Running this test several times shows that char! matching is, in 
average, 30 % faster than string! matching.
BrianH
28-May-2007
[1881x2]
Well there you go. That's different numbers than last time, but more 
dramatic. It's just a #, easy fix :)
Thanks for answering that question though.
Sunanda
28-May-2007
[1883]
Just tried your benchmark on my machine.....I get similar % faster 
for char! matching.
Though the elapse times vary depending on the version of REBOL.
Dockimbel
28-May-2007
[1884]
Didn't want to sound "dramatic", but just wanted to provide a more 
accurate measure. Sure whatever datatype is used (char! or string!) 
in regex.r, that won't  change much the overall speed. ;-)
BrianH
28-May-2007
[1885x2]
I'm more concerned about the first and follow sets - doing that wrong 
could mean a slowdown of orders of magnitude.
Actually, big O slowdowns.
Rebolek
28-May-2007
[1887]
BrianH: "How does your reverse code handle "aa+", or "aa+a"" - damn... 
:)

Anyway, today I was thinking about different way how to do it, had 
no time to code it yet.
It's slow, I know...
BrianH
28-May-2007
[1888x2]
Are you familiar with the theories behind parser generators? That 
is what you are doing. I studied the theories in college - hence 
the talks about first and follow sets.
I've been thinking about ways to do this too - you got me going. 

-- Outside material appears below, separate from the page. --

["O", 0.2028, 0.7928, 0.6034], ["Ge", 0.8168, 0.9792, 0.9023], ["Ge", 0.6651, 0.462, 0.5388], ["O", 0.0118, 0.0391, 0.4572], ["O", 0.4, 0.3131, 0.6118], ["O", 0.7373, 0.0162, 0.9492], ["O", 0.1292, 0.3562, 0.604], ["O", 0.9406, 0.8693, 0.8976], ["Ge", 0.0925, 0.9086, 0.8854], ["Ge", 0.0074, 0.4204, 0.6301], ["O", 0.4652, 0.0652, 0.6752], ["O", 0.4184, 0.1408, 0.5174], ["N", 0.709, 0.3687, 0.7227], ["O", 0.1984, 0.5089, 0.8334], ["O", 0.9646, 0.3051, 0.9614], ["Ge", 0.0644, 0.4526, 0.857], ["Ge", 0.3128, 0.8147, 0.4906], ["Ge", 0.478, 0.4577, 0.616], ["O", 0.788, 0.5423, 0.6697], ["O", 0.859, 0.7292, 0.8155], ["Ge", 0.8499, 0.7023, 0.5537], ["O", 0.3531, 0.1293, 0.7491], ["O", 0.5372, 0.8696, 0.7304], ["O", 0.2226, 0.7168, 0.5195], ["O", 0.7762, 0.0651, 0.8582], ["Ge", 0.6456, 0.5166, 0.9059], ["O", 0.5556, 0.6205, 0.0089], ["O", 0.5363, 0.583, 0.4271], ["Ge", 0.9514, 0.2467, 0.9119], ["Ge", 0.705, 0.2391, 0.758], ["O", 0.2346, 0.9492, 0.4765], ["O", 0.6189, 0.1258, 0.7342], ["Ge", 0.6332, 0.1017, 0.8368], ["O", 0.0068, 0.6752, 0.561], ["Ge", 0.9679, 0.8382, 0.8019], ["O", 0.4334, 0.493, 0.8048], ["N", 0.7758, 0.7, 0.6034], ["O", 0.6198, 0.1342, 0.4172], ["Ge", 0.1024, 0.0084, 0.4995], ["N", 0.9304, 0.4503, 0.8239], ["O", 0.2371, 0.3663, 0.7619], ["O", 0.1486, 0.1403, 0.5251], ["O", 0.3017, 0.9945, 0.9608]]}, "definitions": "The barrier for holes is the channel's valence edge less the insulator's, and that for electrons is the insulator's conduction edge less the channel's. By our own rule, the glass's valence edge passes over one filled level for every 20 anions, which in oxides usually puts it 0.2 to 0.7 eV under the highest, and with nitrogen can put it further. Its conduction edge passes over up to as many empty levels that are spread over fewer than ten atoms.", "notes_on_the_results": {"why_null": "Most of this design's stacks have no gap, so charge can cross their interfaces and pin the line-up. The mean barriers are left null, as are those of each stack with no gap."}, "run_times": ["r²SCAN and HSE06 on the channel's crystal in our DFT code (8 atoms): 26 s on 16 vCPUs (Intel Xeon).", "melt, quench and vibrations of the glass with PET-MAD, 6 runs (116 atoms): 1,190 to 2,680 s each on 4 vCPUs (AMD EPYC, Intel Xeon).", "r²SCAN relaxation of the glass in our DFT code, 6 runs (116 atoms): 173 to 667 s each on 16 vCPUs (AMD EPYC).", "levels of the glass in our DFT code, once with HSE06 and twice with dielectric-dependent PBE0, 6 runs (116 atoms): 464 to 934 s each on 16 vCPUs (AMD EPYC).", "melt and quench of the insulator on the channel with PET-MAD, 10 runs (231 atoms): 1,134 to 1,580 s each on 16 vCPUs (AMD EPYC).", "r²SCAN relaxation of the stack in our DFT code, 10 runs (231 atoms): 159 to 638 s each on 16 vCPUs (AMD EPYC, Intel Xeon)."]}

I was also thinking of a way to cache charsets for later reuse.
Maxim
28-May-2007
[1890x3]
didn't you guys try using a charset?  I would guess its an order 
of magnitude faster still... no?
well, checking with one letter didn't give any changes (bitset and 
char seem the same) but just change that with an OR of two letter 
and the char goes to 4 times slower and the bitset stays exactly 
the same... so do use bitsets as often as you can.

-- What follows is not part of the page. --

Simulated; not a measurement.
{"material": "Al on GaN(10-10)", "family": "contacts to nitride semiconductors", "design": {"semiconductor": "GaN", "face": "(10-10)", "contact": "Al"}, "name": "Al on GaN(10-10)", "semiconductor": "GaN", "semiconductor_face": "(10-10)", "contact": "Al", "contact_structure": "fcc", "contact_space_group": "Fm-3m", "spin": "none, so any magnetic order is left out", "terminating_element": null, "segregated_element": null, "method": "Periodic cells of alternating semiconductor and contact, each with two interfaces and its own orientation of the contact, which takes the strain. The learned potential PET-MAD chose each cell's endings and arrangement. Our DFT code then relaxed all but the semiconductor's middle in r²SCAN (PAW, 480 eV). A barrier joins r²SCAN's Fermi level to the bulk's HSE06 band edges through the electrostatic potential in that middle, with spin–orbit coupling in the valence edge. It and the interface energy are means of the cell's two interfaces. The interface energy is against the bulk semiconductor and the strained contact, whose strain energy is the learned potential's, at the chemical potentials given, which are in the middle of any range that is left free, and against the pure element for any added atoms. That with no reservoir has each cell at the potentials that favour it least, of those that the two crystals allow. A relaxation has settled once its forces are under 0.12 eV/Å and the next step promises under 0.03 eV, or once they are under 0.35 eV/Å and two steps have gained under 0.03 eV.", "check_against_measurements": {"summary": "This method failed its comparison with measurements on such contacts. Against published electron barriers of 13 contacts on GaN and AlN, it was 1.16 eV off (root mean square), though studies of n-type and p-type layers differ by more than that among themselves. Within one study, the difference between two contacts was 1.00 eV off, which is worse than the 0.42 eV of predicting none. AlGaN₂, BN, most compounds and interface energies are unchecked. That comparison came before the search was made to favour stoichiometric faces, and a rerun of most of its cases was still worse than predicting none. The calculated gaps of GaN and AlN are 3.15 and 5.61 eV, against a measured 3.43 (Liu et al., MRS Proceedings) and 6.02 (Physical Review B 82, 075208, 2010). So these values are this method's, and aren't known to be a real contact's.", "properties": {}}, "notes": ["every interface is clean and at 0 K; the search lets the outer 3 to 4 Å of each crystal mix, which for a reactive metal can take up most or all of the contact, as that may be only 11 Å thick", "the search is short and can miss the lowest arrangement, and the barriers have no image lowering or band bending", "the k-mesh is shifted to leave out the zone's centre, so states at a band's very edge aren't sampled; a negative barrier means that the Fermi level lies in the band, and its size is rough", "VASP supplied the band edges' small steps from the k-mesh to the true extrema, and the spin–orbit shift", "in choosing the cells, any more or less N than a stoichiometric face has was priced at whichever end of the semiconductor's range of chemical potentials favours it least"], "caution": "Some of these results are doubtful; see the notes after them.", "electron_barrier_eV": 0.59, "hole_barrier_eV": 2.56, "hse06_band_gap_eV": 3.15, "interface_energy_J_per_m2": -0.51, "interface_energy_with_no_reservoir_J_per_m2": -0.01, "values_are": "means over the cells", "cells_without_a_result": 0, "barrier_standard_error_eV": 0.19, "barrier_standard_error_is": "from the 0.27 eV by which such a contact's cells usually scatter", "chemical_potentials_against_the_elements_eV": {"Ga": -0.65, "N": -0.65, "Al": 0.0}, "cells": [{"contact_face": "(311)", "contact_strains_percent": [-2.2, -3.9], "area_angstrom2": 49.7, "formula": "Al39Ga46N51", "electron_barrier_eV": 0.61, "hole_barrier_eV": 2.54, "interface_energy_J_per_m2": -0.69, "rough_electron_barriers_at_the_semiconductors_upper_and_lower_faces_from_the_field_in_its_middle_eV": [0.5, 0.72], "k_mesh": [4, 4, 1], "largest_force_eV_per_angstrom": 0.095, "relaxation_settled": true, "thickest_mixed_layer_angstrom": 1.9, "contact_atoms": 39, "contact_atoms_over_3.6_angstrom_from_the_semiconductors": 22, "structure_from_the_learned_potential": {"lattice_angstrom": [[3.188, 5.194, 0.0], [-6.377, 5.194, 0.0], [2.295, 2.245, 35.44]], "species": ["Al", "Al", "Al", "Al", "Al", "Al", "Al", "Ga", "Al", "Al", "N", "Al", "N", "Ga", "Ga", "N", "N", "Al", "N", "N", "N", "Ga", "Ga", "Ga", "N", "N", "Ga", "N", "Ga", "Ga", "N", "Ga", "Ga", "Ga", "N", "N", "N", "N", "N", "Ga", "Ga", "Ga", "Ga", "N", "Ga", "N", "Ga", "N", "Ga", "N", "Ga", "N", "Ga", "N", "Ga", "N", "Ga", "N", "Ga", "N", "Ga", "N", "Ga", "N", "Ga", "N", "Ga", "N", "Ga", "N", "Ga", "N", "Ga", "N", "Ga", "N", "Ga", "N", "Ga", "N", "Ga", "N", "Ga", "N", "Ga", "N", "Ga", "N", "Ga", "N", "Ga", "Ga", "Ga", "N", "N", "N", "Ga", "N", "Ga", "N", "Ga", "N", "Al", "N", "Al", "Ga", "N", "N", "N", "Al", "N", "Al", "Al", "Al", "Al", "Al", "Al", "Al", "Al", "Al", "Al", "Al", "Al", "Al", "Al", "Al", "Al", "Al", "Al", "Al", "Al", "Al", "Al", "Al", "Al", "Al"], "cartesian_positions_angstrom": [[-4.56, 4.55, -16.0], [0.246, 4.527, -16.014], [1.221, 1.958, -15.94], [-0.704, 7.024, -15.602], [-1.297, 1.151, -14.967], [-2.224, 3.875, -14.912], [-2.969, 7.987, -14.571], [-0.005, 3.058, -13.801], [-0.022, 5.459, -12.92], [-3.138, 5.155, -12.799], [-3.064, 8.507, -12.767], [3.165, 5.227, -12.783], [-4.748, 5.788, -12.004], [-4.725, 7.77, -11.969], [-1.908, 2.636, -11.959], [-1.597, 5.89, -11.939], [1.558, 5.81, -11.916], [-1.554, 7.798, -11.876], [1.588, 3.209, -10.139], [-1.595, 3.241, -10.115], [-1.587, 8.415, -10.11], [-4.775, 5.172, -10.093], [-1.582, 5.188, -10.081], [1.577, 5.17, -10.081], [0.0, 0.618, -9.21], [-3.189, 5.824, -9.2], [-0.007, 2.574, -9.207], [-0.0, 5.829, -9.179], [-3.191, 7.778, -9.18], [0.003, 7.785, -9.161], [-0.001, 3.225, -7.374], [-3.187, 10.38, -7.345], [-3.189, 5.189, -7.338], [-0.001, 5.181, -7.332], [-3.191, 8.424, -7.362], [-3.187, 3.235, -7.347], [1.596, 5.828, -6.44], [-4.784, 5.83, -6.44], [-1.596, 5.831, -6.436], [-4.786, 7.786, -6.434], [-1.59, 2.59, -6.43], [-1.596, 7.786, -6.428], [-1.594, 5.193, -4.588], [-1.593, 3.238, -4.603], [-4.783, 5.194, -4.59], [-1.595, 8.433, -4.602], [1.595, 5.193, -4.59], [1.593, 3.237, -4.605], [-3.188, 2.599, -3.682], [0.0, 5.836, -3.682], [-3.188, 7.792, -3.682], [-3.188, 5.836, -3.682], [0.0, 2.599, -3.682], [0.0, 0.642, -3.682], [0.0, 5.196, -1.841], [0.0, 3.239, -1.841], [-3.188, 5.196, -1.841], [-3.188, 3.239, -1.841], [0.0, 0.002, -1.841], [-3.188, 8.433, -1.841], [-1.594, 2.599, -0.92], [1.594, 5.836,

>> t0: now/time/precise loop 10 [parse data [some #"a"]] now/time/precise 
- t0
== 0:00:06.389


>> t0: now/time/precise loop 10 [parse data [some [#"b" | #"a"]]] 
now/time/precise - t0
== 0:00:25.496

>> b: charset "ab"

>> t0: now/time/precise loop 10 [parse data [some b]] now/time/precise 
- t0
== 0:00:06.379
Rebolek
29-May-2007
[1893]
I'm not sure how can I test for end in case like this:
r: ["a" "b" "c" end] parse "abc" [some [r/1 (r: next r)]]
anybody?
Oldes
29-May-2007
[1894]
r: ["a" "b" "c" break] parse "abc" [some [r/1 (r: next r)]]
Rebolek
29-May-2007
[1895]
great, thanks
Oldes
29-May-2007
[1896]
Here are C sources for Regex engine used in MySQL5.0.9 http://leithal.cool-tools.co.uk/sourcedoc/mysql509/html/dir_000079.html
Rebolek
29-May-2007
[1897x4]
So I left tail-parse becuase of the "aa+" problem mentioned by BrianH. 

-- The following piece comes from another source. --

for predicting none, with barriers that were 0.16 eV too low on average, and nearly 0.4 eV on ZnS, ZnTe and CdTe. The difference between two contacts on one III–V crystal was worse than predicting none, and so was that between two nitrides or other such compounds on Si or Ge. On Ge, counting a later comparison, six of the seven contacts that were calculated under 0.35 eV measure 0.49 to 0.60. The ordered alloys, InAs, GaSb, AlSb, AlP, BP, BAs, BeTe, CdSe, the polar faces of CdS, compound contacts on any of these but Si and Ge, hole barriers, interface energies and the effect of changing the face are unchecked.", "properties": {"electron barrier": {"bar": "missed, with an error in a change of 0.42 eV, against a bar of 0.40 and 1.50 for predicting no change, once two partly finished cases are counted", "least_change_taken_as_resolved": "0.45 eV"}}, "failed": {"a barrier's change between two contacts on one III–V crystal": "an error in a change of 0.22 eV, against a bar of 0.40 and 0.17 for predicting no change", "a barrier's change between two nitrides or other such compounds on Si or Ge": "an error in a change of 0.36 eV, against a bar of 0.40 and 0.26 for predicting no change"}}, "notes": ["arsenic's chemical potential is against its layers as r²SCAN relaxed them, which lie much further apart than in grey arsenic", "every interface is clean and at 0 K; the search lets the outer 3 to 4 Å of each crystal mix, which for a reactive metal can take up most or all of the contact, as that may be only 11 Å thick", "the search is short and can miss the lowest arrangement, and the barriers have no image lowering or band bending", "the k-mesh is shifted to leave out the zone's centre, so states at a band's very edge aren't sampled; a negative barrier means that the Fermi level lies in the band, and its size is rough", "VASP supplied the band edges' small steps from the k-mesh to the true extrema, and the spin–orbit shift", "the two mixed elements' chemical potentials differ as the energies of formation of GaAs and GaP do, or as nearly as the contact allows", "Ga₂AsP is an ordered crystal, which stands for the alloy with equal parts"], "caution": "Some of these results are doubtful; see the notes after them.", "electron_barrier_eV": 0.94, "hole_barrier_eV": 0.87, "hse06_band_gap_eV": 1.81, "interface_energy_J_per_m2": 0.75, "interface_energy_with_no_reservoir_J_per_m2": 1.81, "values_are": "means over the cells", "cells_without_a_result": 0, "barrier_standard_error_eV": 0.08, "barrier_standard_error_is": "from these cells' scatter", "chemical_potentials_against_the_elements_eV": {"Ga": -0.44, "As": -0.44, "P": -0.59, "Ti": -0.8, "Si": -0.8}, "cells": [{"contact_face": "(011)", "contact_strains_percent": [0.7, -4.5], "area_angstrom2": 77.2, "formula": "As25Ga45P26Si32Ti41", "electron_barrier_eV": 0.84, "hole_barrier_eV": 0.97, "interface_energy_J_per_m2": 0.69, "k_mesh": [4, 4, 1], "largest_force_eV_per_angstrom": 0.054, "relaxation_settled": true, "thickest_mixed_layer_angstrom": 0.4, "contact_atoms": 73, "contact_atoms_over_3.6_angstrom_from_the_semiconductors": 50, "structure_from_the_learned_potential": {"lattice_angstrom": [[-7.861, 3.931, 0.0], [-3.93, -7.861, 0.0], [0.395, 2.366, 40.457]], "species": ["Ti", "Ti", "Ti", "Ti", "Si", "Si", "Si", "Si", "Si", "Si", "Si", "Si", "Ti", "Ti", "Ti", "Ti", "Ti", "Ti", "Ti", "Ti", "P", "P", "P", "P", "Ti", "P", "Ga", "Ga", "Ga", "Ga", "Ga", "As", "As", "As", "As", "As", "Ga", "Ga", "Ga", "Ga", "Ga", "P", "P", "P", "P", "P", "Ga", "Ga", "Ga", "Ga", "Ga", "As", "As", "As", "As", "As", "Ga", "Ga", "Ga", "Ga", "Ga", "P", "P", "P", "P", "P", "Ga", "Ga", "Ga", "Ga", "Ga", "As", "As", "As", "As", "As", "Ga", "Ga", "Ga", "Ga", "Ga", "P", "P", "P", "P", "P", "Ga", "Ga", "Ga", "Ga", "Ga", "As", "As", "As", "As", "As", "Ga", "Ga", "Ga", "Ga", "Ga", "P", "P", "P", "P", "P", "Ga", "Ga", "Ga", "Ga", "Ga", "As", "As", "As", "As", "As", "P", "Ti", "Ti", "Ti", "Ti", "Ti", "Ti", "Ti", "Ti", "Si", "Si", "Si", "Si", "Si", "Si", "Si", "Si", "Ti", "Ti", "Ti", "Ti", "Ti", "Ti", "Ti", "Ti", "Si", "Si", "Si", "Si", "Si", "Si", "Si", "Si", "Ti", "Ti", "Ti", "Ti", "Ti", "Ti", "Ti", "Ti", "Si", "Si", "Si", "Si", "Si", "Si", "Si", "Si", "Ti", "Ti", "Ti", "Ti"], "cartesian_positions_angstrom": [[-3.686, -5.917, -16.806], [-5.648, -0.028, -16.794], [-8.231, -1.867, -16.801], [-2.362, 0.059, -16.781], [-2.178, -3.992, -16.057], [-5.922, -2.621, -16.045], [-7.866, 3.29, -16.031], [-4.114, 1.911, -16.01], [-9.864, -3.327, -15.478], [-4.047, -1.396, -15.334], [-7.78, 0.274, -15.254], [-5.785, -5.734, -15.233], [-1.75, -1.939, -14.588], [-7.574, -3.937, -14.516], [-6.146, 2.115, -14.51], [-4.284, -3.828, -14.442], [-9.345, -1.382, -14.008], [-6.277, -1.238, -13.986], [-3.543, 0.565, -13.957], [-4.127, -7.155, -13.944], [-9.708, -3.671, -12.85], [-2.482, -3.584, -12.733], [-5.588, 0.655, -12.59], [-6.1, -3.326, -12.524], [-8.052, 1.203, -12.537], [-1.786, -0.484, -12.512], [-7.674, -1.363, -11.796], [-4.182, -3.821, -11.179], [-7.994, -4.09, -11.139], [-3.792, -0.024, -11.142], [-11.582, -3.948, -11.13], [-7.814, 1.776, -9.916], [-3.971, -5.847, -9.811], [-3.97, -1.942, -9.706], [-3.863, 1.887, -9.693], [-7.892, -2.166, -9.586], [-1.892, -1.951, -8.394], [-5.926, 1.933, -8.364], [-9.91, -1.921, -8.292], [-5.857, -5.89, -8.254], [-5.889, -1.952, -8.238], [-9.85, -3.941, -6.999], [-1.965, -3.892, -6.977], [-5.88, -3.931, -6.932], [-5.907, 0.019, -6.947], [-1.948, -0.02, -6.974], [-7.861, -3.931, -5.61], [-7.861, 0.0, -5.61], [-3.93, -3.931, -5.61], [-3.93, 0.0, -5.61], [0.0, 0.0, -5.61], [-7.861, -1.965, -4.171], [-7.861, 1.965, -4.171], [-3.93, -1.965, -4.171], [-3.93, 1.965, -4.171], [-3.93, -5.896, -4.171], [-9.826, -1.965, -2.731], [-1.965, -1.965, -2.731], [-5.896, -1.965, -2.731], [-5.896, 1.965, -2.731], [-5.896, -5.896, -2.731], [-9.826, -3.931, -1.39], [-1.965, -3.931, -1.39], [-5.896, -3.931, -1.39], [-5.896, 0.0, -1.39], [-1.965, 0.0, -1.39], [-7.861, -3.931, -0.048], [-7.861, 0.0, -0.048], [-3.93, -3.931, -0.048], [-3.93, 0.0, -0.048], [0.0, 0.0, -0.048], [-7.861, -1.965, 1.39], [-7.861, 1.965, 1.39], [-3.93, -1.965, 1.39], [-3.93, 1.965, 1.39], [-3.93, -5.896, 1.39], [-9.826, -1.965, 2.83], [-1.965, -1.965, 2.83], [-5.896, -1.965, 2.83], [-5.896, 1.965, 2.83], [-5.896, -5.896, 2.83], [-9.826, -3.931, 4.172], [-1.965, -3.931, 4.172], [-5.896, -3.931, 4.172], [-5.896, 0.0, 4.172], [-1.965, 0.0, 4.172], [-7.861, -3.931, 5.513], [-7.861, 0.0, 5.513], [-3.93,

I wrote 'lazy-parse that works different and it seems to handle both 
cases "a+a" and "aa+" well.
>> lazy-parse "aaa" [[#"a"][some #"a"][#"a"]]
== true
>> lazy-parse "aaa" [[#"a"][some #"a"]]
== true
>> lazy-parse "aaa" [[some #"a"][#"a"]]
lazy-parse: func [string rules /local parsed?][
;does not support ANY yet (wrong results)
	parsed?: false
	rules: copy rules
	parse string [
		some [
			b: rules/1 e:
			(
				parsed?: true
				rules: next rules
				if empty? e [
					either empty? rules [
						parsed?: true
						rules: copy [break]
					] [
						e: next b
						if empty? e [parsed?: false]
					]
				]
			)
			:e
		]
	]
	parsed?
]
Warning: this does not suport ANY rule yet.